Research on underwater acoustic field prediction method based on physics-informed neural network

In the field of underwater acoustic field prediction, numerical simulation methods and machine learning techniques are two commonly used methods. However, the numerical simulation method requires grid division. The machine learning method can only sometimes analyze the physical significance of the model. To address these problems, this paper proposes an underwater acoustic field prediction method based on a physics-informed neural network (UAFP-PINN). Firstly, a loss function incorporating physical constraints is introduced, incorporating the Helmholtz equation that describes the characteristics of the underwater acoustic field. This loss function is a foundation for establishing the underwater acoustic field prediction model using a physics-informed neural network.
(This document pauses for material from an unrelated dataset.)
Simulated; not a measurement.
{"formula": "NaZn2(HPO4)(PO4)", "space_group": "P-1", "property": "orbital make-up of the electronic states", "method": {"name": "r²SCAN, with Löwdin's projections of the states", "program": "our DFT code", "known_error": "In our tests on 61 crystals, our DFT code and VASP agreed within 0.05 eV on a centre and 1 point on a share nine times in ten, but another choice of orbitals often changes a share by 10 to 60% of itself, and typically moves a centre by 0.1 eV, or by 0.3 for an early metal's d and 0.7 for a metal's p."}, "notes": ["Our DFT code projects the states on free atoms' orbitals, made orthogonal by Löwdin's method, and our own script averages over energy, so counts and shares are approximate.", "A shell's centre is the mean energy of the middle 80% of its filled states, over all its element's atoms, and its marks are the means around their 10% and 90% points. Its count includes its share of the bonds, so a formally empty shell has one too.", "What a shell has below the lowest energy that is counted, as in the 2s bands of N, O and F, is left out, so its count can be short.", "In our tests against measurement (in arXiv:1505.05245 and arXiv:2007.11150), r²SCAN put the d states of Zn and Cd 1.6 to 3.2 eV too high.", "Energies are from the valence-band top, and states are counted down to −12 eV, or −17 for Zn 3d. A shell may have gaps between its marks, so its centre is a mean and needn't be a level. Weight in a distant band can pull a mark far out, and the centre too.", "The shares of the highest filled and the lowest empty state are means over any states that are degenerate with them. Those within 0.3 eV can differ, since a flatter band nearby can outweigh that state.", "The remaining notes are on the crystal's structure and ground state.", "The gap in r²SCAN is typically 20 to 30% too narrow, by our tests."], "caution": "Some of these results are doubtful; see the notes after them.", "structure": {"cell": {"a": 5.107, "b": 8.599, "c": 8.774, "alpha": 96.76, "beta": 100.57, "gamma": 106.01}, "sites": [["Na", "2i", 0.0881, 0.3126, 0.3073], ["Zn", "2i", 0.1729, 0.8826, 0.1071], ["Zn", "2i", 0.2759, 0.3874, 0.7386], ["H", "2i", 0.4164, 0.9292, 0.6244], ["P", "2i", 0.3436, 0.7436, 0.4194], ["P", "2i", 0.408, 0.25, 0.06], ["O", "2i", 0.0896, 0.5937, 0.3469], ["O", "2i", 0.2244, 0.1153, 0.1297], ["O", "2i", 0.2258, 0.2376, 0.8911], ["O", "2i", 0.2941, 0.814, 0.5834], ["O", "2i", 0.3078, 0.7719, 0.9487], ["O", "2i", 0.368, 0.8804, 0.3205], ["O", "2i", 0.3881, 0.3049, 0.551], ["O", "2i", 0.4394, 0.4133, 0.1619]], "relaxed_in": "r²SCAN", "starting_structure": "a measured one from the Crystallography Open Database"}, "values": {"filled_shells": {"Zn 3d": {"electrons_per_atom": 9.9, "centre_eV": -3.81, "lower_mark_eV": -5.5, "upper_mark_eV": -1.7}, "H 1s": {"electrons_per_atom": 0.4, "centre_eV": -7.69, "lower_mark_eV": -9.0, "upper_mark_eV": -4.2}, "P 3p": {"electrons_per_atom": 1.1, "centre_eV": -5.07, "lower_mark_eV": -6.7, "upper_mark_eV": -2.3}, "O 2p": {"electrons_per_atom": 5.1, "centre_eV": -2.91, "lower_mark_eV": -6.7, "upper_mark_eV": -0.4}}, "shares_within_0.3_eV_of_the_valence_band_top_percent": {"O 2p": 88, "Zn 3d": 11, "the rest": 1}, "shares_within_0.3_eV_of_the_conduction_band_bottom_percent": {"O 2p": 5, "H 1s": 2, "the rest": 93}, "shares_of_the_highest_filled_state_percent": {"O 2p": 87, "Zn 3d": 12, "the rest": 1}, "shares_of_the_lowest_empty_state_percent": {"O 2p": 3, "H 1s": 2, "the rest": 95}}, "ground_state": {"method": "r²SCAN", "program": "our DFT code", "energy_above_hull_meV_per_atom": 0, "magnetic_order": "none"}, "notes_on_the_results": {"notes": ["The rest of the states lies in shells that aren't named, such as most elements' outer s, or in no orbital, as between the atoms. At the conduction-band bottom it is so large that the named shells are a poor description. Most metals' empty p shells aren't projected on, so their neighbours' counts and shares take in part of that weight."]}, "run_times": {"this_property": ["Our DFT code, r²SCAN single point with density of states (28 atoms, 54 k-points, 588-point k-mesh for the density of states): 70 s on 16 vCPUs (AMD EPYC)."]}}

The model takes the coordinate information of the acoustic field point as input and employs a fully connected deep neural network to output the predicted values of the coordinates. The predicted value is refined using the loss function with physical information, ensuring the trained model possesses clear physical significance. Finally, the proposed prediction model is analyzed and validated in two dimensions: the two-dimensional acoustic field and the three-dimensional acoustic field. The results show that the mean square error between the prediction and simulation values of the two-dimensional model is only 0.01. The proposed model can effectively predict the distribution of the two-dimensional underwater sound field, and the model can also predict the sound field in the three-dimensional space.